What is required:
Find the line containing "DFT-r2SCAN predicts that Rb2CsYF6" in the entries below. Restate it and each line after it, word for word, up to and including the line containing "optPBE-vdW gives Mn2ZrP2".

Material supplied:
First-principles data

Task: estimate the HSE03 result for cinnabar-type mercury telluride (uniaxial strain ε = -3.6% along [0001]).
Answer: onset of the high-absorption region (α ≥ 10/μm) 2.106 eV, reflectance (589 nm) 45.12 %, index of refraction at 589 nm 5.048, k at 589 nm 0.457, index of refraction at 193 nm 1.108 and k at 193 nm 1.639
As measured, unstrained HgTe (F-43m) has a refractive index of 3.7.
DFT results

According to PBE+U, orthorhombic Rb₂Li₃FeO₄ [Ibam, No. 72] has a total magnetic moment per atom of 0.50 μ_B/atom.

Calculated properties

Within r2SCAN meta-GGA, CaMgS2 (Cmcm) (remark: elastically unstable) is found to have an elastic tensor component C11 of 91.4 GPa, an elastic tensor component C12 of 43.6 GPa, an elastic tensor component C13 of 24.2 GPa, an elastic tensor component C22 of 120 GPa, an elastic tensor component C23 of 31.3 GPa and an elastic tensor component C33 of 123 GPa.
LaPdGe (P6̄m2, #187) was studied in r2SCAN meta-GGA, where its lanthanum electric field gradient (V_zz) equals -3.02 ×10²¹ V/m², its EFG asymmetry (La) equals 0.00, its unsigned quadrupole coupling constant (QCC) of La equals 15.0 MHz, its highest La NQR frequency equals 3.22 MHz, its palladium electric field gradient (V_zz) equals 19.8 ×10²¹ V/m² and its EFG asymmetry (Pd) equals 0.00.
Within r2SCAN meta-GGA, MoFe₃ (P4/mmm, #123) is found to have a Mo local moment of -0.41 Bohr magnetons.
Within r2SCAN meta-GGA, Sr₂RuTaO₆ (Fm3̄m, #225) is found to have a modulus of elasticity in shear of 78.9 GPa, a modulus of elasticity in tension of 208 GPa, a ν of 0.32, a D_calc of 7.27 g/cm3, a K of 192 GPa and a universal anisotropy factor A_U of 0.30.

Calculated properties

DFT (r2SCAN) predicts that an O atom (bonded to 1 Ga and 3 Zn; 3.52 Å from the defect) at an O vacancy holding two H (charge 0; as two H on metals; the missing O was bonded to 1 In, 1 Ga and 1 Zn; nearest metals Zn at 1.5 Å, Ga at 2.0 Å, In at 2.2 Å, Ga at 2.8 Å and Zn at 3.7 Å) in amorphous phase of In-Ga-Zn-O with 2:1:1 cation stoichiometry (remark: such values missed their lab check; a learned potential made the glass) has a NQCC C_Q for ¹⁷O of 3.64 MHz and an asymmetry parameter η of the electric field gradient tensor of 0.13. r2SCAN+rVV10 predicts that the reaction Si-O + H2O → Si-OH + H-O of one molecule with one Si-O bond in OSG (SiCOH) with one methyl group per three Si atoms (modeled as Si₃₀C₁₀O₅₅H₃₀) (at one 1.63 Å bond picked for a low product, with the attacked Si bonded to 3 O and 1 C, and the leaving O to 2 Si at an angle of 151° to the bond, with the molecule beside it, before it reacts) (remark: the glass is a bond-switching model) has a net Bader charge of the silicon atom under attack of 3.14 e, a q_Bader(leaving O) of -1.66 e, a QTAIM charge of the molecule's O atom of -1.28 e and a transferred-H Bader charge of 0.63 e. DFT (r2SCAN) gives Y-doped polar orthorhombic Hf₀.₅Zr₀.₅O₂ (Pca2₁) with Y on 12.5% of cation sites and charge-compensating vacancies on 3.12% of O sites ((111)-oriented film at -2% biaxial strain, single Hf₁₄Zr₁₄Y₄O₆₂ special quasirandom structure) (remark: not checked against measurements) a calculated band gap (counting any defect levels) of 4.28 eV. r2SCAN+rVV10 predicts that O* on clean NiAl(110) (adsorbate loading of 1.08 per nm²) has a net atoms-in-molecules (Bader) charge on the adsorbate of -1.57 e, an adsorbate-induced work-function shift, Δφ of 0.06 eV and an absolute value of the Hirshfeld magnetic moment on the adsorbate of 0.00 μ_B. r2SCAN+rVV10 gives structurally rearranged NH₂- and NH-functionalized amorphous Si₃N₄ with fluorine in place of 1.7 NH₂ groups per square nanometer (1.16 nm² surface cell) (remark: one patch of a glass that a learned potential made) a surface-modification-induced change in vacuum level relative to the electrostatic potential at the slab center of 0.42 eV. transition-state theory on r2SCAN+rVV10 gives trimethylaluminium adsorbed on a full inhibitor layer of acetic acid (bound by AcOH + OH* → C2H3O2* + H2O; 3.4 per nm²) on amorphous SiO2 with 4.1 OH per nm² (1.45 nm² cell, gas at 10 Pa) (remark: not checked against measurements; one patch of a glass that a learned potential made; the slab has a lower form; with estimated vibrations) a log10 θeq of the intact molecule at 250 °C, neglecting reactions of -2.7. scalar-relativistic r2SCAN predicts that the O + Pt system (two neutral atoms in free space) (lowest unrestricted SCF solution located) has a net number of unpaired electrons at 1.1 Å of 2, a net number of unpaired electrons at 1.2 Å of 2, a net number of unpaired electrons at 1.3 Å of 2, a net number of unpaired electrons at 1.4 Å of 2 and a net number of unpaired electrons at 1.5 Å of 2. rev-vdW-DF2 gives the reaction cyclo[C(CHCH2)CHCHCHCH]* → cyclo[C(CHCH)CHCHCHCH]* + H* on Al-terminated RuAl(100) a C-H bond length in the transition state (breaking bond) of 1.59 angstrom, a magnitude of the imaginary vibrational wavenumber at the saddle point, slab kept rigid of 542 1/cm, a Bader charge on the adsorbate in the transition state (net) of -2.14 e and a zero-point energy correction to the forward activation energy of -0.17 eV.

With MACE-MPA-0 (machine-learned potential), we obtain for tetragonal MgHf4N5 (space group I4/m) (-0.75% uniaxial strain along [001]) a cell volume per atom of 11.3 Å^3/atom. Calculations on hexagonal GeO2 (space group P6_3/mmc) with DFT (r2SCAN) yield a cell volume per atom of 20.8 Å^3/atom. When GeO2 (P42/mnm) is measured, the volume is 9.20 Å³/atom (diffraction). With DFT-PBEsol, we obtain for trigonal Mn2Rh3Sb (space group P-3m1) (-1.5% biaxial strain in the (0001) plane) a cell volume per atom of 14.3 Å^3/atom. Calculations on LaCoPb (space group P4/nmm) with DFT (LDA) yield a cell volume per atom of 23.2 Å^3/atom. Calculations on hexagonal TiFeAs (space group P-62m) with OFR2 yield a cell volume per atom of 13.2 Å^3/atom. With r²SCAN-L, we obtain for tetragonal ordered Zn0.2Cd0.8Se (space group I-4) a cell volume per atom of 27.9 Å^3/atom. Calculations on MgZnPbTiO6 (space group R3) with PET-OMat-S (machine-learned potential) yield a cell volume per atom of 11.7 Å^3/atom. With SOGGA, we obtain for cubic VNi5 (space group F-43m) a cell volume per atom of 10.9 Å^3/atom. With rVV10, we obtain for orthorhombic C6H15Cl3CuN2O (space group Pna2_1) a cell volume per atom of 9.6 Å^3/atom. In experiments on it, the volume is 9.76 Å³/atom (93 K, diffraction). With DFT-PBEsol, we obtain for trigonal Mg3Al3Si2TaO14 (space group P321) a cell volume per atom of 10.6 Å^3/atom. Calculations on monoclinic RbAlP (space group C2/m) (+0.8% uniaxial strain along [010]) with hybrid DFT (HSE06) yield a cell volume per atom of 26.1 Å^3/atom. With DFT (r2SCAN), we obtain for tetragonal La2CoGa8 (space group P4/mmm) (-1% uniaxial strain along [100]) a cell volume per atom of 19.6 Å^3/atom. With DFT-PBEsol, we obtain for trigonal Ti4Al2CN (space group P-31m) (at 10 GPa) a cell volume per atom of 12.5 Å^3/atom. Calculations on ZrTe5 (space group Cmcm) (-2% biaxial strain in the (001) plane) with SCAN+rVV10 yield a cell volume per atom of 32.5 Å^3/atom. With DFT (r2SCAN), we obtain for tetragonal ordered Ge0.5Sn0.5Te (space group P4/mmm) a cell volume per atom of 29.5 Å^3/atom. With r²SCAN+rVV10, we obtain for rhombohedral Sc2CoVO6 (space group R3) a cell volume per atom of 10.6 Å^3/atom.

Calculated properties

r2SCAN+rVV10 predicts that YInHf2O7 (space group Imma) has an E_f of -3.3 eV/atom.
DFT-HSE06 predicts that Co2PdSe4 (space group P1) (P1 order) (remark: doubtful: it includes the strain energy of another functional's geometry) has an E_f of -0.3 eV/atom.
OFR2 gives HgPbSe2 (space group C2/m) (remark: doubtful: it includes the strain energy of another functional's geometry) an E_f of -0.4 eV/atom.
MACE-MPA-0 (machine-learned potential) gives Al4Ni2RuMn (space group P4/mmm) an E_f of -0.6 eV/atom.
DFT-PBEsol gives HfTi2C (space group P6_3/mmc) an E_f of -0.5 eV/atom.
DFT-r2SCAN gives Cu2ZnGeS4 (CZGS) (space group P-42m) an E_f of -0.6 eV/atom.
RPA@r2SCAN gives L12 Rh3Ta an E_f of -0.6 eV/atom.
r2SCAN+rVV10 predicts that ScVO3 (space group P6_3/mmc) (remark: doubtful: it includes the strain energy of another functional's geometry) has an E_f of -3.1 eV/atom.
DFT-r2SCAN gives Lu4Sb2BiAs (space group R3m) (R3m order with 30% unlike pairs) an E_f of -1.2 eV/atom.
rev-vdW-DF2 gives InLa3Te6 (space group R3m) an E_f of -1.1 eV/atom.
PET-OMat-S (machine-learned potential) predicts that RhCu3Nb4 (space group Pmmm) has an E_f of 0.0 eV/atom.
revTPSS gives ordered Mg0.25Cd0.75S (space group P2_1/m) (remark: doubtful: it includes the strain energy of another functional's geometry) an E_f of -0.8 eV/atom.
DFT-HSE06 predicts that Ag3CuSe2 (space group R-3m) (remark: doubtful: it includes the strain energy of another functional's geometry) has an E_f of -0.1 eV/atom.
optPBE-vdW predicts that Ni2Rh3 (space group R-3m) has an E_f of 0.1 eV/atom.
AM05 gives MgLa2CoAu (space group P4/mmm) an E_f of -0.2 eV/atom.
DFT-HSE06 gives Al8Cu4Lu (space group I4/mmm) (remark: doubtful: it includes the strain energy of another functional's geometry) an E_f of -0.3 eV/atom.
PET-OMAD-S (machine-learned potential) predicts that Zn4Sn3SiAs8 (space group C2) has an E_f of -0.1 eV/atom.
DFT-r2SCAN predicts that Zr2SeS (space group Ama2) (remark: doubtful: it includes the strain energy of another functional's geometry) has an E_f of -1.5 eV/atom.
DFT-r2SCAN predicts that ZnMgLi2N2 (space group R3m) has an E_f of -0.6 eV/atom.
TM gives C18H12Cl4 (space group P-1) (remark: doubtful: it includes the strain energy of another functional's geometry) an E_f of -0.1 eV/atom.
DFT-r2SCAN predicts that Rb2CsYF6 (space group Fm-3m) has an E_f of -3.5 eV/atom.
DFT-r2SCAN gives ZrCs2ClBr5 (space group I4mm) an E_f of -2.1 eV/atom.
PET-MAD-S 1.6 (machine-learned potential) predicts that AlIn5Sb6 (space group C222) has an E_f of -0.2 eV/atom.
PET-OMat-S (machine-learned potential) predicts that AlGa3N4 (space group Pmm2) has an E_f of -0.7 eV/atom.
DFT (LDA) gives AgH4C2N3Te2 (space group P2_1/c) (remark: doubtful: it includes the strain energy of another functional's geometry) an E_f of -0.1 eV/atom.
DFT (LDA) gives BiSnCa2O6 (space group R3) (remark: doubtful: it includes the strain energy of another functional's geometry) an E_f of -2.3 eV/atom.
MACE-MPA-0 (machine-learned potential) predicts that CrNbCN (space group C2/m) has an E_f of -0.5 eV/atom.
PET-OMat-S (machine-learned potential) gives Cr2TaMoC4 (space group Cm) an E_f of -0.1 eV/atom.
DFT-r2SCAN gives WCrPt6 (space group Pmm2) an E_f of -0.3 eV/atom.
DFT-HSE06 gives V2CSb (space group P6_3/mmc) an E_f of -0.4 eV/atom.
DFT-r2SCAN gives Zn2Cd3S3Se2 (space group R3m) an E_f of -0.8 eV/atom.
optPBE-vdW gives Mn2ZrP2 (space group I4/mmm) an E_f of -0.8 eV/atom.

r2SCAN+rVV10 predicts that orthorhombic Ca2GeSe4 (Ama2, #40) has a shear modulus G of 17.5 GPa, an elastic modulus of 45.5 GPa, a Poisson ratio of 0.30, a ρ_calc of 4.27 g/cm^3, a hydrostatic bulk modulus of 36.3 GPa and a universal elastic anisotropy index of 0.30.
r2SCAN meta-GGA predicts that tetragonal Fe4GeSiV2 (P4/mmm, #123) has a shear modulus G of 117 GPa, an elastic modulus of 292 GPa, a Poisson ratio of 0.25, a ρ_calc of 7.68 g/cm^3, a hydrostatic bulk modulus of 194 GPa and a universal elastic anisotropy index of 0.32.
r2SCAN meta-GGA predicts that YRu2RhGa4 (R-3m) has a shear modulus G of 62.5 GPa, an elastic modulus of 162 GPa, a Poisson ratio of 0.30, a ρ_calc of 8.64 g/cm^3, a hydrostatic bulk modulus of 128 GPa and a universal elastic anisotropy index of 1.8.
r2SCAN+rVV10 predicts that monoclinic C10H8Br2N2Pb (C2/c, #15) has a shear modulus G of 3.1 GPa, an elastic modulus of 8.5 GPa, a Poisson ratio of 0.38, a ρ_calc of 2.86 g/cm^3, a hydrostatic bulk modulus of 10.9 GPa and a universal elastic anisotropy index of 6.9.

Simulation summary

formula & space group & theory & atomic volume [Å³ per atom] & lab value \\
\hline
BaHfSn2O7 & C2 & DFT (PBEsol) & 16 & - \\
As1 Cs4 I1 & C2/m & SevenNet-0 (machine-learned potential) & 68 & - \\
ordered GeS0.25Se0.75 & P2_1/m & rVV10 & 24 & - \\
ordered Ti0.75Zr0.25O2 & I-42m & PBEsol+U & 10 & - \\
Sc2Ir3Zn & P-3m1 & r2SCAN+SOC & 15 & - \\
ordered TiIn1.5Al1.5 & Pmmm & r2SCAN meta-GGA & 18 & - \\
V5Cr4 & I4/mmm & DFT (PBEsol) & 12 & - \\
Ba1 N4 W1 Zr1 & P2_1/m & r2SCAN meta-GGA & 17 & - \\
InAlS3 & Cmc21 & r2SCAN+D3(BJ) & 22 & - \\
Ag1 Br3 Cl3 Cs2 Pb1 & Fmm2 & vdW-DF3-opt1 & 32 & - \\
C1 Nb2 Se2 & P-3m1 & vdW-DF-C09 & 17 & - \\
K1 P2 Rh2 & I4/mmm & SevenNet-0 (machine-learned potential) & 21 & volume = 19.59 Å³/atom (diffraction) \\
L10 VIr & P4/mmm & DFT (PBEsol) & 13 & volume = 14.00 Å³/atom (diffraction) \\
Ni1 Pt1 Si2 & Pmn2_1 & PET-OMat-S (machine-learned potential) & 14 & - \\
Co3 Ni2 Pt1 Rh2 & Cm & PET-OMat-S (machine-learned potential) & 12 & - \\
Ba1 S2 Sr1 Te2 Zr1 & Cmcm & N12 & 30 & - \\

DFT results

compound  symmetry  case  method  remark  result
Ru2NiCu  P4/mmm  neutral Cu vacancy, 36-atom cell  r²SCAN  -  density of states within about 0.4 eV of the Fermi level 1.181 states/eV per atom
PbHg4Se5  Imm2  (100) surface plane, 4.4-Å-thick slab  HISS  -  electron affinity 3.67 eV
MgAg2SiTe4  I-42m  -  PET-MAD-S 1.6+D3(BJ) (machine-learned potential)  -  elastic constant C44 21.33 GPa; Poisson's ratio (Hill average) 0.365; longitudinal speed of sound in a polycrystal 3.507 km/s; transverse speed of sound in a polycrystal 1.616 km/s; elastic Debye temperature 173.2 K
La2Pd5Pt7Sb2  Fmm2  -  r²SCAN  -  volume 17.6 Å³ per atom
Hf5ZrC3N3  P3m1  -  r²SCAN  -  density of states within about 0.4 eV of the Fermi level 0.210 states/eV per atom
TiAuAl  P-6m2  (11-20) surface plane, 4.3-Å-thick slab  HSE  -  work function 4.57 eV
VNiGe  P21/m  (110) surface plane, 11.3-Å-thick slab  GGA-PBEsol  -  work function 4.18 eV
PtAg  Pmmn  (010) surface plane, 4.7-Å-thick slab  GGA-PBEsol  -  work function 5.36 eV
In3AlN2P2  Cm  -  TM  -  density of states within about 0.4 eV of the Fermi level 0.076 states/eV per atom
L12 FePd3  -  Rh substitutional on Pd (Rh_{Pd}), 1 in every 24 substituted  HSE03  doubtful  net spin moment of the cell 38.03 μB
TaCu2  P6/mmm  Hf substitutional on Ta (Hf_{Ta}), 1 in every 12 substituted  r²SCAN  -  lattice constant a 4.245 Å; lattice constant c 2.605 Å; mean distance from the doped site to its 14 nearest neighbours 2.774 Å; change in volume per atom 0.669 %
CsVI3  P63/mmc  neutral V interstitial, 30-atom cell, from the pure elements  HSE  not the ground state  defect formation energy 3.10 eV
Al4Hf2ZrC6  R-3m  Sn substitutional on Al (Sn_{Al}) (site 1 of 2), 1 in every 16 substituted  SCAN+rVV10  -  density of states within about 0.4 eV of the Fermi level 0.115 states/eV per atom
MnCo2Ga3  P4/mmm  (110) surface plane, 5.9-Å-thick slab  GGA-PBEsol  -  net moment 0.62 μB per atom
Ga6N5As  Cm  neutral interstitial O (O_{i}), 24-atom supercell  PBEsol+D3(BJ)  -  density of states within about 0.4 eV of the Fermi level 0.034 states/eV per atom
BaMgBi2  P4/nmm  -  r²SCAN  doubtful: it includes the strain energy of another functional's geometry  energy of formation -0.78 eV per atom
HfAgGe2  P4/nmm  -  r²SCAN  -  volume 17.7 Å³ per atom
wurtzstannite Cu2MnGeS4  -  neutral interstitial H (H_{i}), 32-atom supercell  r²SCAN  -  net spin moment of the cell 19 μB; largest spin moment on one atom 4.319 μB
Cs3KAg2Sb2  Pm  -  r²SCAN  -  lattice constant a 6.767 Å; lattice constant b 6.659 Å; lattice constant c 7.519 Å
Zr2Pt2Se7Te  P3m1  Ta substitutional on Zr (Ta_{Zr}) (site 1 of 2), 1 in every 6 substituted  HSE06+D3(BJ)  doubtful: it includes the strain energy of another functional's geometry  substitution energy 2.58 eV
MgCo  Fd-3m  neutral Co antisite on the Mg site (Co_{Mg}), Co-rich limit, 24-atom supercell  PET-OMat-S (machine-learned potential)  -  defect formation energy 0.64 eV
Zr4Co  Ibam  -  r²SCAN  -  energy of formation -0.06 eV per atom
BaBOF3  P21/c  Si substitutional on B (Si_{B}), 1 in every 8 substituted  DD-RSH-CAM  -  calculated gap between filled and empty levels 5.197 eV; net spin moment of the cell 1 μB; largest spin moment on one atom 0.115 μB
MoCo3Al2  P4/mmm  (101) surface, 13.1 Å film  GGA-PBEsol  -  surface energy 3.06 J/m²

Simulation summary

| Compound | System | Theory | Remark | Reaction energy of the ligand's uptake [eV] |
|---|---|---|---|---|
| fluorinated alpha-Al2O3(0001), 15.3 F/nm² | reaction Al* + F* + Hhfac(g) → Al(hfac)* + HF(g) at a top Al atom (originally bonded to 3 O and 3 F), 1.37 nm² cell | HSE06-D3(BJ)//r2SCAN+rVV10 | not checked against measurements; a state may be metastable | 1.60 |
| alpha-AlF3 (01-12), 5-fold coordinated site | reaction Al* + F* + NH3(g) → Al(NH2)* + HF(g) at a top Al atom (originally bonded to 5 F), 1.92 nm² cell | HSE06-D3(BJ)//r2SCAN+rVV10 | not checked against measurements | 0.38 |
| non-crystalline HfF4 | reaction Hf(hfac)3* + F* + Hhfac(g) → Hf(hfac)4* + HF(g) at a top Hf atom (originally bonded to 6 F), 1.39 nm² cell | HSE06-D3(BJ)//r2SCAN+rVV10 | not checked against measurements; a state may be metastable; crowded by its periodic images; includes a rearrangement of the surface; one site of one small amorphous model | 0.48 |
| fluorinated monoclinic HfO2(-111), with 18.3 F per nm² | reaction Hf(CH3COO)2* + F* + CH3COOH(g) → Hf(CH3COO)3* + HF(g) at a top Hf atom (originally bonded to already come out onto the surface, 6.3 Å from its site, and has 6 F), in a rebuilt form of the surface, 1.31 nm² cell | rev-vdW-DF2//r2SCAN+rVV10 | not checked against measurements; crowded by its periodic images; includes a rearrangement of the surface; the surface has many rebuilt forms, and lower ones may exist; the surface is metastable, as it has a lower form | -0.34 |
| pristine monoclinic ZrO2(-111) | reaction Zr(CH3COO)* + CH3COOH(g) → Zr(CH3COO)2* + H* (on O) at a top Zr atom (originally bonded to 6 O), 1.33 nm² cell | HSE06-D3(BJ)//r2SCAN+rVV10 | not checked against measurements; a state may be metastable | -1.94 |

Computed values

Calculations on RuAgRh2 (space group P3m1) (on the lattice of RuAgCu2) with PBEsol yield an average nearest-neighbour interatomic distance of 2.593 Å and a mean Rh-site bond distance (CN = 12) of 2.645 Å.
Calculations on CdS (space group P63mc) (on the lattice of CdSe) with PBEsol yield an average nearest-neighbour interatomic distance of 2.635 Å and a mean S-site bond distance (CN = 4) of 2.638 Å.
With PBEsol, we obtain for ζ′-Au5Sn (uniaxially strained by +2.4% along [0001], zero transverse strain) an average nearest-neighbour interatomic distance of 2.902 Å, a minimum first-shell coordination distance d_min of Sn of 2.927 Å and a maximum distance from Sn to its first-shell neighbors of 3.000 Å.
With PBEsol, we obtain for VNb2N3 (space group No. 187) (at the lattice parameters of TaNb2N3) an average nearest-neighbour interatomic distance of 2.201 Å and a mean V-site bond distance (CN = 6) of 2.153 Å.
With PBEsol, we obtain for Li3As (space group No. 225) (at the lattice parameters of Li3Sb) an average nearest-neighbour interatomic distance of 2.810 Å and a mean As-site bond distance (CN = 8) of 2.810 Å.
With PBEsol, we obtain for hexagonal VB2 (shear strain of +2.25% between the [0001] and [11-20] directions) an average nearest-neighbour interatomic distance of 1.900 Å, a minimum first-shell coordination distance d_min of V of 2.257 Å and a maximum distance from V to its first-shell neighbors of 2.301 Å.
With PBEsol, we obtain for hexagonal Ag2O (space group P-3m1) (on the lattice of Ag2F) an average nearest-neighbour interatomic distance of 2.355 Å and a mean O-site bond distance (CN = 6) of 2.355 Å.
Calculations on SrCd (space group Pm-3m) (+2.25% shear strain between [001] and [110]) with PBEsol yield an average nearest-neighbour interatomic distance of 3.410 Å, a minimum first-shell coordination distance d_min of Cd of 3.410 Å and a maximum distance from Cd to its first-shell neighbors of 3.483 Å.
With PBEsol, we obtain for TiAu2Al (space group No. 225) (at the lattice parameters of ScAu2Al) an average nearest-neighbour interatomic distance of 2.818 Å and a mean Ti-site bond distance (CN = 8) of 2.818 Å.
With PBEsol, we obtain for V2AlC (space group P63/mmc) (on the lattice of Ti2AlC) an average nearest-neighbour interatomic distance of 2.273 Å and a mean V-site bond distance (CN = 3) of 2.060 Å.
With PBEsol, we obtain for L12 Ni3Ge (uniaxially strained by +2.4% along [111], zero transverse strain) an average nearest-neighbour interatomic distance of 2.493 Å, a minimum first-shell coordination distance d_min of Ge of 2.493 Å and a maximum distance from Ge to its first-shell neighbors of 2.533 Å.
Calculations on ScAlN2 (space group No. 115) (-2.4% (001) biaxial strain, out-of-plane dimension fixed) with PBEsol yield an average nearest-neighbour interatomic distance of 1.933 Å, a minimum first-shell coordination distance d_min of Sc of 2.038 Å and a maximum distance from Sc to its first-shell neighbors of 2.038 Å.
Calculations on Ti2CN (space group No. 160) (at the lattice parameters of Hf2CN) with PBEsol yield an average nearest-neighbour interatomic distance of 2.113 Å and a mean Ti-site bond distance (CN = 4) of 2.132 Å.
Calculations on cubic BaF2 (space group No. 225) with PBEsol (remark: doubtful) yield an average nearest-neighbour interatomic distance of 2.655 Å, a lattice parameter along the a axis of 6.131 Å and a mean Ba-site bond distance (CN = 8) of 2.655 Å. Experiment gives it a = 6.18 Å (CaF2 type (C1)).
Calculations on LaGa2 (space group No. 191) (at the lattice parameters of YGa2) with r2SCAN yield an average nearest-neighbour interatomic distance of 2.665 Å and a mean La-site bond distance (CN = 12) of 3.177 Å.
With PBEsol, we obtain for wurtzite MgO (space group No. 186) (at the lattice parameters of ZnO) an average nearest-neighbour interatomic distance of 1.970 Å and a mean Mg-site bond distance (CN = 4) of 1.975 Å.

Final answer:
DFT-r2SCAN predicts that Rb2CsYF6 (space group Fm-3m) has an E_f of -3.5 eV/atom.
DFT-r2SCAN gives ZrCs2ClBr5 (space group I4mm) an E_f of -2.1 eV/atom.
PET-MAD-S 1.6 (machine-learned potential) predicts that AlIn5Sb6 (space group C222) has an E_f of -0.2 eV/atom.
PET-OMat-S (machine-learned potential) predicts that AlGa3N4 (space group Pmm2) has an E_f of -0.7 eV/atom.
DFT (LDA) gives AgH4C2N3Te2 (space group P2_1/c) (remark: doubtful: it includes the strain energy of another functional's geometry) an E_f of -0.1 eV/atom.
DFT (LDA) gives BiSnCa2O6 (space group R3) (remark: doubtful: it includes the strain energy of another functional's geometry) an E_f of -2.3 eV/atom.
MACE-MPA-0 (machine-learned potential) predicts that CrNbCN (space group C2/m) has an E_f of -0.5 eV/atom.
PET-OMat-S (machine-learned potential) gives Cr2TaMoC4 (space group Cm) an E_f of -0.1 eV/atom.
DFT-r2SCAN gives WCrPt6 (space group Pmm2) an E_f of -0.3 eV/atom.
DFT-HSE06 gives V2CSb (space group P6_3/mmc) an E_f of -0.4 eV/atom.
DFT-r2SCAN gives Zn2Cd3S3Se2 (space group R3m) an E_f of -0.8 eV/atom.
optPBE-vdW gives Mn2ZrP2 (space group I4/mmm) an E_f of -0.8 eV/atom.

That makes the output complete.